Astrid spends a lot of time on the picnic table in her backyard, looking up into the sky and sending the passengers on airplanes her love. She feels her love is useful to these strangers--but not useful to herself and her life as it stands. Astrid hates her small town, feels criticized and unloved by her mother, and resents her sister's decision to act like the perfect small-town girl her mother wants them to be, all while fighting against the small-town minds that force her to keep her best friend's secret. The thing is, this secret might be Astrid's, too; she just isn't sure yet. When everyone suddenly becomes interested in categorizing and labeling her, Astrid starts to feel like she's had enough. Only then, when she begins to understand and stand up for herself, does Astrid start to see that love is about more than just giving away. A.S. King tells a beautifully written and amazingly heartfelt story of a teenage girl who is frustrated with the world's attempts to put her in a neat little box, especially since she isn't quite sure how she would even define herself. Ask the Passengers is a story of acceptance, self-awareness, trust, love, and questioning--all themes familiar to any young adult, and which they will surely recognize in Astrid's strong voice. King also has a talent for showing just how complicated real teenagers' relationships--with friends, family, and significant others--can be. I cannot say enough good things about this novel. It's a coming of age story not to be missed.
Stiefvater, Maggie. The Raven Boys. Scholastic. Sept. 2012. p. 416.
Blue has always lived with the paranormal--her mother and their housemates are all psychics, and Blue can amplify the psychic energy they use.

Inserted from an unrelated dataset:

monoclinic Cd4S3Se (space group Cm) by r2SCANh -> calculated band gap 1.94 eV
h-LiMnBO3, neutral missing O atom (site 3 of 3), 36-atom cell by r²SCAN (remark: not the ground state) -> net spin moment of the cell 30 μB, largest spin moment on one atom 4.362 μB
Computed values

Task: estimate the ωB97M-V/SMD//B3LYP-D4 result for the transition state in the aqueous cleavage of the Ge-H bond of GeH(GeH3)2-H (a cluster model of germanium) by H3PO4 (3 further explicit waters, etchant at 1 mol/L, direct path with no adduct; at this point: Ge-O forms, Ge-H breaks and 3 H transfers).
Answer: Wiberg bond order between the central Ge and the leaving H 0.41, q_IAO(central Ge) 0.35 e, intrinsic atomic orbital (IAO) charge of the departing hydrogen -0.17 e and Wiberg index of the developing Ge···O bond 0.25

And while her mother was never one for giving her rules, she's had one rule for herself for as long as she can remember: stay away from "raven boys," her term for the privileged prep school boys who spend their school year in her town. One group of raven boys may be different, though. Sure, Gansey and Ronan have tons of money; but with their less stereotypically prep-school friends Adam and Noah, they are on a quest involving ley lines and a legendary Welsh king. When Blue sees Gansey's spirit as one marked for death, she feels somehow connected to him; and as she gets to know him and his friends better, it looks as though their fates may all be entwined. With fantastic multi-character narration, a deep and intriguing premise, and several whopper realizations, Maggie Stiefvater once again tells a thoroughly engrossing tale that the reader cannot help but become totally caught up in. The only negative thing I can say about this book is that we'll have to wait for three more in the series to be able to have the story in full.
All books reviewed were advanced reader copies from the publishers; the final print versions may be different than the review copies.